Task goal: Drawing on the page excerpt about worker processes and scheduling modes, explain in one to three sentences when many job types can live in one worker binary and why a new binary would be added instead. Include the areas the excerpt lists in parentheses for the second case.

A worker process is a host. A job type is the actual task implementation. Many job types can live in one worker binary when they share dependencies and scaling needs; a new binary is added when isolation helps (native libraries, memory, deploy cadence, or pipeline usage).

Scheduling Modes

Each job selects exactly one mode through its options:

Mode	Behavior	Typical use
One-shot	Runs once, then completes	Image variant generation triggered by an upload
Continuous	Runs repeatedly on an interval until stopped; honors per-run timeouts and restart	Integration orchestration, change-feed subscription
Recurring	Runs on a fixed interval (`recur_every`) with a per-run timeout	Scheduled vendor extracts (e.g. HOBO time-frame pulls)

Source material:

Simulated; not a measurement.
{"formula": "Pb2CrO4(TeO3)", "space_group": "P2_1/c", "property": "band gap", "method": {"name": "HSE06, without phonons or spin–orbit coupling, but for the values that name the coupling", "program": "dft", "known_error": "We have no test on chromates, and in our tests on 35 oxides of other early transition metals with wide gaps, HSE06 lay 1.0 eV above the measured edge of absorption on average."}, "notes": ["The chromate ion also absorbs light below this gap, by an excitation within the ion, so the gap is no edge of absorption.", "HSE06's band edges were sought on its k-mesh, at points where the ground state's bands lie at or near their edges, and where its own levels pointed to a narrower gap. So a place that symmetry doesn't fix is usually taken from those bands, and is only rough.", "The change that spin–orbit coupling makes to the gap is from HSE06 made self-consistent with it.", "Coordinates of k are in the reciprocal axes of the conventional cell."], "caution": "The crystal's structure or ground state is in some doubt; see the notes after the results.", "values": {"band_gap_eV": 3.23, "gap_type": "indirect", "valence_top_at": "Γ", "conduction_bottom_at": "near k = (0.33, 0, 0.33)", "least_direct_gap_eV": 3.26, "least_direct_gap_at": "Γ", "band_gap_with_spin_orbit_eV": 3.2, "gap_type_with_spin_orbit": "indirect, but nearly direct", "least_direct_gap_with_spin_orbit_eV": 3.23}, "structure": {"cell": {"a": 7.621, "b": 10.645, "c": 9.62, "beta": 112.6}, "sites": [["Pb", "4e", 0.1421, 0.1548, 0.4949], ["Pb", "4e", 0.2101, 0.5419, 0.4346], ["Cr", "4e", 0.4774, 0.6216, 0.2024], ["Te", "4e", 0.2025, 0.638, 0.8077], ["O", "4e", 0.0426, 0.5426, 0.8761], ["O", "4e", 0.0619, 0.7113, 0.2848], ["O", "4e", 0.0619, 0.5858, 0.6059], ["O", "4e", 0.3221, 0.7215, 0.0886], ["O", "4e", 0.3419, 0.1016, 0.3491], ["O", "4e", 0.4505, 0.1735, 0.1247], ["O", "4e", 0.3768, 0.016, 0.6964]], "relaxed_in": "r²SCAN", "starting_structure": "a calculated one from the Materials Cloud three-dimensional crystals database, as copied in the data set Massive Atomic Diversity"}, "ground_state": {"method": "r²SCAN", "program": "dft", "energy_above_hull_meV_per_atom": 0, "band_gap_eV": 2.39, "band_gap_with_spin_orbit_eV": 2.39, "magnetic_order": "none"}, "notes_on_the_results": {"notes": ["The remaining notes are on the crystal's structure and ground state.", "The crystal's relaxation moved far from the starting structure."]}, "run_times": {"this_property": ["HSE06 single point with band energies (44 atoms, 20 k-points, bands at 7 k-points): 55 s on 32 vCPUs (AMD EPYC).", "HSE06 single point with band energies (44 atoms, 6 k-points, bands at 1 k-point): 28 s on 16 vCPUs (AMD EPYC).", "HSE06+SOC single point with band energies (44 atoms, 6 k-points, bands at 1 k-point): 2.1 min on 32 vCPUs (AMD EPYC).", "Together these used 1.7 vCPU-hours."]}}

Exercise response: Many job types can live in one worker binary when they share dependencies and scaling needs. A new binary is added when isolation helps, with native libraries, memory, deploy cadence, or pipeline usage listed as the areas concerned.